Shoot the messenger. So now that Italy's stock market is tumbling and its bonds are being sold off in a growing European Debt crisis, what do Italy's powers-that-be do? Crack down on short sellers! In 1997 I began writing a short-selling column for the now defunct Individual Investor magazine (yup, I got bearish a few years too soon), here is how I described the persecution of short sellers: As mean-spirited newspaper reporters, like I once was. I used to say, in apologizing for my habitual attendance at accident scenes or contentious town council meetings, by saying, "Look, I don't wish anything bad to happen. But when it does, I want to know about it --- first." Short sellers, on the other hand, have a toughter time explaining their vocation: They actually want to profit on bad stuff happening.

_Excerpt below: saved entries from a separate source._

Relaxed surfaces of Rh3In3Ge4 (Im-3m)

Miller indices refer to the conventional cell with roughly a = 8.9 Å. A slab's termination, or an adsorbate's site, needn't be the most stable one. Unless it was free, the lattice is the bulk crystal's, which may come from another functional.

A (111) slab with C added as an adsorbate (1 C, 24 Ge, 18 In and 18 Rh atoms), relaxed in RPBE with the first 39 atoms held:
61
Lattice="12.9522 0 0 6.4761 11.2169 0 0 0 22.0747" pbc="T T F"
Ge 0 0 6.347
Rh 2.086 1.205 6.947
Rh 10.866 1.205 6.947
Ge 12.952 5.183 6.926
Ge 10.964 8.626 6.926
Ge 14.94 8.626 6.926
Rh 6.476 8.808 6.947
In 4.749 0.808 6.971
In 8.203 0.808 6.971
In 3.074 3.708 6.971
In 9.878 3.708 6.971
In 4.802 6.7 6.971
In 8.15 6.7 6.971
Rh 10.819 6.246 7.625
Rh 15.086 6.246 7.625
Rh 12.952 9.941 7.625
Ge 12.952 2.487 7.697
Ge 8.63 9.974 7.697
Ge 17.275 9.974 7.697
Ge 6.476 3.739 8.534
Ge 12.952 7.478 8.5
Rh 6.476 1.294 9.255
Rh 4.359 4.961 9.255
Rh 8.594 4.961 9.255
Ge 2.074 1.197 9.435
Ge 10.878 1.197 9.435
Ge 6.476 8.822 9.435
In 11.305 4.625 9.787
In 14.599 4.625 9.787
In 9.658 7.478 9.787
In 16.247 7.478 9.787
In 11.305 10.331 9.787
In 14.599 10.331 9.787
Ge 4.402 2.542 10.14
Ge 8.55 2.542 10.14
Ge 6.476 6.134 10.14
Rh 12.952 2.445 10.319
Rh 8.594 9.994 10.319
Rh 17.311 9.994 10.319
Ge 19.42 11.212 11.016
Ge 12.963 7.484 11.059
Ge 8.911 5.145 11.819
Ge 6.415 1.306 11.912
Ge 4.338 4.902 11.912
Rh 12.953 5.029 11.964
Rh 10.832 8.704 11.964
Rh 15.089 8.712 11.964
In 11.221 2.906 12.539
In 8.127 8.265 12.539
In 9.455 0.08 12.558
Rh 4.245 2.451 12.641
Rh 8.518 2.7 12.642
In 14.592 2.914 12.622
Rh 6.597 6.026 12.642
Ge 14.954 6.328 12.632
In 4.797 8.148 12.558
Ge 12.957 9.787 12.632
In 9.819 11.18 12.622
Ge 11.095 6.406 12.795
C 7.401 4.273 12.958
Ge 5.94 3.429 14.023

A (111) slab with C added as an adsorbate (1 C, 24 Ge, 18 In and 18 Rh atoms), relaxed in RPBE with the first 39 atoms held:
61
Lattice="12.9522 0 0 6.4761 11.2169 0 0 0 22.0747" pbc="T T F"
Ge 0 0 6.347
Rh 2.086 1.205 6.947
Rh 10.866 1.205 6.947
Ge 12.952 5.183 6.926
Ge 10.964 8.626 6.926
Ge 14.94 8.626 6.926
Rh 6.476 8.808 6.947
In 4.749 0.808 6.971
In 8.203 0.808 6.971
In 3.074 3.708 6.971
In 9.878 3.708 6.971
In 4.802 6.7 6.971
In 8.15 6.7 6.971
Rh 10.819 6.246 7.625
Rh 15.086 6.246 7.625
Rh 12.952 9.941 7.625
Ge 12.952 2.487 7.697
Ge 8.63 9.974 7.697
Ge 17.275 9.974 7.697
Ge 6.476 3.739 8.534
Ge 12.952 7.478 8.5
Rh 6.476 1.294 9.255
Rh 4.359 4.961 9.255
Rh 8.594 4.961 9.255
Ge 2.074 1.197 9.435
Ge 10.878 1.197 9.435
Ge 6.476 8.822 9.435
In 11.305 4.625 9.787
In 14.599 4.625 9.787
In 9.658 7.478 9.787
In 16.247 7.478 9.787
In 11.305 10.331 9.787
In 14.599 10.331 9.787
Ge 4.402 2.542 10.14
Ge 8.55 2.542 10.14
Ge 6.476 6.134 10.14
Rh 12.952 2.445 10.319
Rh 8.594 9.994 10.319
Rh 17.311 9.994 10.319
Ge 6.474 11.202 11.014
Ge 12.942 7.526 11.091
Ge 4.249 4.884 11.826
Ge 6.496 1.315 11.857
Ge 8.552 4.968 11.88
Rh 13.027 5.069 11.973
Rh 10.804 8.7 11.957
Rh 15.051 8.794 11.979
C 15.225 5.083 12.229
In 1.703 2.735 12.537
In 3.367 0.003 12.6
In 9.592 0.069 12.582
Rh 8.585 2.553 12.63
In 11.255 2.953 12.574
Rh 6.347 6.104 12.601
Ge 10.927 6.296 12.557
In 8.093 8.195 12.583
In 17.692 8.242 12.567
Ge 12.896 9.907 12.584
Rh 4.434 2.503 12.668
Ge 14.624 6.691 13.172
Ge 6.498 3.715 13.338

A (111) slab (24 Ge, 18 In and 18 Rh atoms), relaxed in RPBE with the first 39 atoms held:
60
Lattice="12.9522 0 0 6.4761 11.2169 0 0 0 22.0747" pbc="T T F"
Ge 0 0 6.347
Rh 2.086 1.205 6.947
Rh 10.866 1.205 6.947
Ge 12.952 5.183 6.926
Ge 10.964 8.626 6.926
Ge 14.94 8.626 6.926
Rh 6.476 8.808 6.947
In 4.749 0.808 6.971
In 8.203 0.808 6.971
In 3.074 3.708 6.971
In 9.878 3.708 6.971
In 4.802 6.7 6.971
In 8.15 6.7 6.971
Rh 10.819 6.246 7.625
Rh 15.086 6.246 7.625
Rh 12.952 9.941 7.625
Ge 12.952 2.487 7.697
Ge 8.63 9.974 7.697
Ge 17.275 9.974 7.697
Ge 6.476 3.739 8.534
Ge 12.952 7.478 8.5
Rh 6.476 1.294 9.255
Rh 4.359 4.961 9.255
Rh 8.594 4.961 9.255
Ge 2.074 1.197 9.435
Ge 10.878 1.197 9.435
Ge 6.476 8.822 9.435
In 11.305 4.625 9.787
In 14.599 4.625 9.787
In 9.658 7.478 9.787
In 16.247 7.478 9.787
In 11.305 10.331 9.787
In 14.599 10.331 9.787
Ge 4.402 2.542 10.14
Ge 8.55 2.542 10.14
Ge 6.476 6.134 10.14
Rh 12.952 2.445 10.319
Rh 8.594 9.994 10.319
Rh 17.311 9.994 10.319
Ge 0 0 11.033
Ge 12.951 7.477 11.066
Ge 6.476 1.258 11.873
Ge 4.328 4.979 11.873
Ge 8.624 4.979 11.873
Rh 12.953 5.013 11.947
Rh 10.817 8.711 11.947
Rh 15.087 8.71 11.948
In 3.394 0.031 12.6
In 9.557 0.03 12.601
Rh 4.391 2.535 12.624
Rh 8.562 2.534 12.624
In 1.724 2.924 12.6
In 11.228 2.926 12.601
Rh 6.476 6.148 12.624
Ge 10.971 6.334 12.637
Ge 14.934 6.335 12.636
In 4.804 8.262 12.601
In 8.148 8.261 12.601
Ge 12.953 9.765 12.636
Ge 6.477 3.739 13.237

A (111) slab with CH3 added as an adsorbate (1 C, 24 Ge, 3 H, 18 In and 18 Rh atoms), relaxed in RPBE with the first 39 atoms held:
64
Lattice="12.9522 0 0 6.4761 11.2169 0 0 0 22.0747" pbc="T T F"
Ge 0 0 6.347
Rh 2.086 1.205 6.947
Rh 10.866 1.205 6.947
Ge 12.952 5.183 6.926
Ge 10.964 8.626 6.926
Ge 14.94 8.626 6.926
Rh 6.476 8.808 6.947
In 4.749 0.808 6.971
In 8.203 0.808 6.971
In 3.074 3.708 6.971
In 9.878 3.708 6.971
In 4.802 6.7 6.971
In 8.15 6.7 6.971
Rh 10.819 6.246 7.625
Rh 15.086 6.246 7.625
Rh 12.952 9.941 7.625
Ge 12.952 2.487 7.697
Ge 8.63 9.974 7.697
Ge 17.275 9.974 7.697
Ge 6.476 3.739 8.534
Ge 12.952 7.478 8.5
Rh 6.476 1.294 9.255
Rh 4.359 4.961 9.255
Rh 8.594 4.961 9.255
Ge 2.074 1.197 9.435
Ge 10.878 1.197 9.435
Ge 6.476 8.822 9.435
In 11.305 4.625 9.787
In 14.599 4.625 9.787
In 9.658 7.478 9.787
In 16.247 7.478 9.787
In 11.305 10.331 9.787
In 14.599 10.331 9.787
Ge 4.402 2.542 10.14
Ge 8.55 2.542 10.14
Ge 6.476 6.134 10.14
Rh 12.952 2.445 10.319
Rh 8.594 9.994 10.319
Rh 17.311 9.994 10.319
Ge 19.425 11.215 11.038
Ge 12.923 7.461 11.092
Ge 6.47 1.242 11.872
Ge 4.311 4.982 11.872
Ge 8.673 5.007 11.885
Rh 12.922 5.018 11.935
Rh 10.807 8.682 11.935
Rh 15.076 8.704 11.943
In 3.422 0.017 12.607
In 9.546 0.019 12.619
Rh 4.393 2.536 12.618
Rh 8.559 2.527 12.623
In 11.224 2.92 12.575
In 1.726 2.954 12.607
Rh 6.468 6.149 12.623
In 4.789 8.257 12.619
In 8.14 8.261 12.575
Ge 14.892 6.332 12.66
Ge 12.93 9.73 12.661
Ge 10.957 6.326 12.881
Ge 6.484 3.744 13.21
C 10.801 6.236 14.903
H 10.784 5.192 15.241
H 9.896 6.756 15.242
H 11.688 6.74 15.312

A (111) slab with CH3 added as an adsorbate (1 C, 24 Ge, 3 H, 18 In and 18 Rh atoms), relaxed in RPBE with the first 39 atoms held:
64
Lattice="12.9522 0 0 6.4761 11.2169 0 0 0 22.0747" pbc="T T F"
Ge 0 0 6.347
Rh 2.086 1.205 6.947
Rh 10.866 1.205 6.947
Ge 12.952 5.183 6.926
Ge 10.964 8.626 6.926
Ge 14.94 8.626 6.926
Rh 6.476 8.808 6.947
In 4.749 0.808 6.971
In 8.203 0.808 6.971
In 3.074 3.708 6.971
In 9.878 3.708 6.971
In 4.802 6.7 6.971
In 8.15 6.7 6.971
Rh 10.819 6.246 7.625
Rh 15.086 6.246 7.625
Rh 12.952 9.941 7.625
Ge 12.952 2.487 7.697
Ge 8.63 9.974 7.697
Ge 17.275 9.974 7.697
Ge 6.476 3.739 8.534
Ge 12.952 7.478 8.5
Rh 6.476 1.294 9.255
Rh 4.359 4.961 9.255
Rh 8.594 4.961 9.255
Ge 2.074 1.197 9.435
Ge 10.878 1.197 9.435
Ge 6.476 8.822 9.435
In 11.305 4.625 9.787
In 14.599 4.625 9.787
In 9.658 7.478 9.787
In 16.247 7.478 9.787
In 11.305 10.331 9.787
In 14.599 10.331 9.787
Ge 4.402 2.542 10.14
Ge 8.55 2.542 10.14
Ge 6.476 6.134 10.14
Rh 12.952 2.445 10.319
Rh 8.594 9.994 10.319
Rh 17.311 9.994 10.319
Ge 6.479 11.21 11.034
Ge 12.959 7.482 11.066
Ge 6.543 1.306 11.853
Ge 4.324 4.994 11.865
Ge 8.613 4.976 11.899
Rh 10.829 8.714 11.946
Rh 15.088 8.717 11.946
Rh 12.94 5.008 11.958
In 11.225 2.902 12.524
In 3.395 0.042 12.59
In 9.571 0.046 12.586
Rh 4.42 2.548 12.62
In 1.746 2.943 12.607
Rh 6.464 6.169 12.613
Ge 10.968 6.336 12.637
In 4.805 8.277 12.589
In 8.169 8.255 12.632
Ge 12.963 9.784 12.644
Ge 14.922 6.337 12.652
Rh 8.6 2.562 12.863
Ge 6.464 3.783 13.256
C 9.112 3.045 14.937
H 8.984 4.112 15.158
H 10.116 2.736 15.255
H 8.379 2.461 15.513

This all was brought to mind by a blog I read this morning from the WSJ, "First Thing We Do, Blame the Shorts." Because short sellers have a vested interest in others' losing money--preferably, lots of it, is it any wonder that short sellers have been called liars, thieves, even traitors and worse? Retired money manager Peter Lynch likened shorting to "borrowing with criminal intent," and it was Napolean who said citizens shorting government securities were committing treason. Short sellers have been blamed for every kind of financial catastrophe, from the collapse of the East India speculative frenzy in Amersterdam in 1610 to the Wall Street crash of 1929. Governments have restricted it (see our own recent financial crisis in which the SEC limited shorting of financial companies) and even tried to outlaw it.
Of course, shorting is simply market hygiene --- the Securities and Exchange Commission was born out of the post Crash witch hunt on short sellers; Congress realized shorts didn't do it but unscrupulous touts and lack of disclosure was the primary mover for the Great Crash. Shorts do lots of sleuthing, throwing kleig lights on questionable business practices being touted by brokerages as the Next Big Thing Since Night Baseball. Remember David Einhorn's call on Lehman? He publicly called BS on Lehman before the crisis and was roundly criticized for it. But in the end, he won billions from his research that Lehman would shortly suffer a liquidity crisis.

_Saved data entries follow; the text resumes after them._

Relaxed surfaces of TiSi6B4H16F24 (C2)

Miller indices refer to the conventional cell with roughly a = 42.5 Å, b = 5.4 Å, c = 5.4 Å, beta = 95.2°. A slab's termination, or an adsorbate's site, needn't be the most stable one. Unless it was free, the lattice is the bulk crystal's, which may come from another functional.

A (100) slab (4 B, 24 F, 16 H, 6 Si and 1 Ti atoms), relaxed in r2SCAN+rVV10 with the first 20 atoms held:
51
Lattice="5.4347 0 0 0 5.374 0 0 0 34.4302" pbc="T T F"
F 5.344 0.344 13.293
F 3.363 4.114 13.34
Si 4.664 4.555 14.084
F 0.218 3.353 14.216
F 3.18 2.368 15.532
F 4.267 5.075 15.509
F 1.526 0.449 15.623
Si 2.165 1.612 16.451
F 1.053 2.604 16.924
F 2.903 1.025 17.698
F 3.752 3.684 17.965
F 0.219 0.001 18.129
Si 4.756 4.382 18.936
F 0.226 3.303 19.619
F 3.971 5.166 20.036
F 2.922 2.479 20.338
F 1.233 0.616 20.755
Si 2.137 1.695 21.437
F 1.239 2.688 22.245
F 3.142 0.997 22.409
H 5.404 1.632 7.354
H 3.897 3.331 7.929
H 1.804 1.103 8.041
H 1.965 3.932 8.059
H 0.351 5.161 8.104
B 0.575 1.003 8.158
B 3.114 4.003 8.512
H 3.381 5.214 8.518
H 0.337 1.311 9.334
H 0.517 3.583 9.516
Ti 1.689 5.204 9.591
H 3 3.714 9.713
H 2.886 1.437 9.813
H 5.409 5.097 10.633
B 0.356 3.92 10.696
B 2.7 1.116 10.996
H 3.046 5.302 11.047
H 1.469 1.089 11.131
H 1.496 3.981 11.174
H 5.06 3.203 11.299
H 3.251 1.807 11.789
F 3.992 3.695 22.711
F 0.383 5.339 23.387
Si 4.746 4.335 23.919
F 0.01 3.215 24.755
F 3.737 5.087 24.842
F 2.71 2.41 24.99
F 1.14 0.707 26.073
Si 2.176 1.842 26.348
F 3.371 1.282 27.178
F 1.503 2.991 27.159

A (100) slab (4 B, 24 F, 16 H, 6 Si and 1 Ti atoms), relaxed in r2SCAN+rVV10:
51
Lattice="5.4347 0 0 0 5.374 0 0 0 35.6142" pbc="T T F"
F 4.661 5.121 7.316
F 2.996 3.262 7.793
Si 3.926 4.333 8.441
F 4.978 3.619 9.349
F 3.059 5.32 9.287
F 0.397 0.969 9.711
F 2.221 2.555 10.534
Si 1.101 1.558 10.973
F 1.726 0.401 11.816
F 0.06 2.309 11.864
F 4.427 5.019 11.857
F 3.079 3.356 13.254
Si 4.077 4.553 13.312
F 5.401 4.135 14.024
F 3.434 0.373 14.083
H 0.068 1.823 15.561
H 3.834 3.361 16.163
H 1.932 4.066 16.24
H 1.866 1.187 16.259
H 0.338 5.332 16.322
B 0.631 1.161 16.37
B 3.064 4.06 16.739
H 3.4 5.252 16.789
H 0.409 1.484 17.547
H 0.443 3.738 17.692
Ti 1.67 5.308 17.807
H 2.898 3.738 17.922
H 2.932 1.484 18.067
H 5.376 5.252 18.825
B 0.277 4.06 18.876
B 2.71 1.161 19.244
H 3.003 5.332 19.292
H 1.475 1.187 19.355
H 1.409 4.066 19.374
H 4.942 3.361 19.451
H 3.273 1.823 20.053
F 5.341 0.373 21.531
F 3.375 4.135 21.59
Si 4.699 4.553 22.302
F 0.262 3.356 22.361
F 1.615 0.401 23.798
F 3.281 2.309 23.75
F 4.348 5.019 23.757
Si 2.24 1.558 24.642
F 1.12 2.555 25.08
F 2.944 0.969 25.904
F 3.798 3.619 26.265
F 0.282 5.32 26.327
Si 4.85 4.333 27.173
F 0.345 3.262 27.822
F 4.115 5.121 28.298

A (100) slab (8 B, 48 F, 32 H, 12 Si and 2 Ti atoms), relaxed in r2SCAN+rVV10 with the first 56 atoms held:
102
Lattice="5.4347 0 0 0 5.374 0 0 0 55.6459" pbc="T T F"
Si 2.165 1.612 16.451
F 1.053 2.604 16.924
F 2.903 1.025 17.698
F 3.752 3.684 17.965
F 0.219 0.001 18.129
Si 4.756 4.382 18.936
F 0.226 3.303 19.619
F 3.971 5.166 20.036
F 2.922 2.479 20.338
F 1.233 0.616 20.755
Si 2.137 1.695 21.437
F 1.239 2.688 22.245
F 3.142 0.997 22.409
F 3.99 3.712 22.676
F 0.406 5.291 23.449
Si 4.728 4.299 23.923
F 5.367 3.136 24.751
F 3.714 5.055 24.842
F 2.626 2.388 24.865
F 1.241 0.666 26.157
Si 2.23 1.868 26.29
F 3.53 1.427 27.034
F 1.55 3.031 27.08
H 3.601 4.46 28.566
H 1.936 0.625 29.13
H 0.035 1.328 29.225
H 5.405 3.822 29.244
H 3.876 2.596 29.325
B 4.171 3.798 29.368
B 1.172 1.323 29.714
H 1.508 2.515 29.762
H 3.962 4.122 30.547
H 3.994 0.999 30.69
Ti 5.223 2.571 30.795
H 1.017 0.999 30.899
H 1.05 4.122 31.042
H 3.504 2.515 31.827
B 3.839 1.323 31.876
B 0.84 3.798 32.221
H 1.136 2.596 32.265
H 5.041 3.822 32.345
H 4.976 1.328 32.364
H 3.076 0.625 32.459
H 1.411 4.46 33.024
F 3.462 3.031 34.509
F 1.481 1.427 34.555
Si 2.782 1.868 35.299
F 3.771 0.666 35.432
F 2.385 2.388 36.724
F 1.297 5.055 36.748
F 5.079 3.136 36.839
Si 0.283 4.299 37.667
F 4.606 5.291 38.14
F 1.021 3.712 38.913
F 1.87 0.997 39.18
F 3.772 2.688 39.344
H 5.395 1.684 7.366
H 3.894 3.387 7.937
H 1.797 1.16 8.053
H 1.961 3.984 8.07
H 0.347 5.213 8.114
B 0.568 1.056 8.169
B 3.11 4.058 8.522
H 3.375 5.269 8.526
H 0.33 1.362 9.346
H 0.513 3.637 9.526
Ti 1.685 5.258 9.601
H 2.998 3.771 9.723
H 2.88 1.491 9.822
H 5.406 5.148 10.646
B 0.354 3.972 10.707
B 2.696 1.17 11.006
H 1.464 1.142 11.141
H 3.043 5.356 11.058
H 1.495 4.033 11.183
H 5.06 3.253 11.309
H 3.246 1.862 11.798
F 5.331 0.385 13.305
F 3.365 4.145 13.344
Si 4.663 4.588 14.09
F 0.224 3.393 14.217
F 3.177 2.368 15.532
F 4.263 5.095 15.517
F 1.524 0.451 15.624
Si 2.88 1.689 40.149
F 3.79 0.608 40.817
F 2.1 2.464 41.258
F 1.082 5.159 41.6
F 4.799 3.307 41.905
Si 0.241 4.365 42.648
F 4.754 5.351 43.433
F 1.19 3.642 43.654
F 2.067 0.965 43.98
F 3.896 2.65 44.53
Si 2.866 1.644 45.137
F 3.619 0.555 45.965
F 1.887 2.405 46.085
F 0.877 5.093 46.307
F 4.674 3.352 47.217
Si 0.264 4.466 47.603
F 4.984 0.204 48.429
F 1.406 3.856 48.472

As Mark Mark Gongloff writes this morning in his Market Beat blog, "You can always tell when a financial crisis is kicking into a higher gear: The powers that be desperately flail at the market messengers bringing them the bad news.
"Check out this Bloomberg story on how Italy is responding to signs the European debt crisis is gripping its markets with quick, decisive action — to clamp down on short sellers."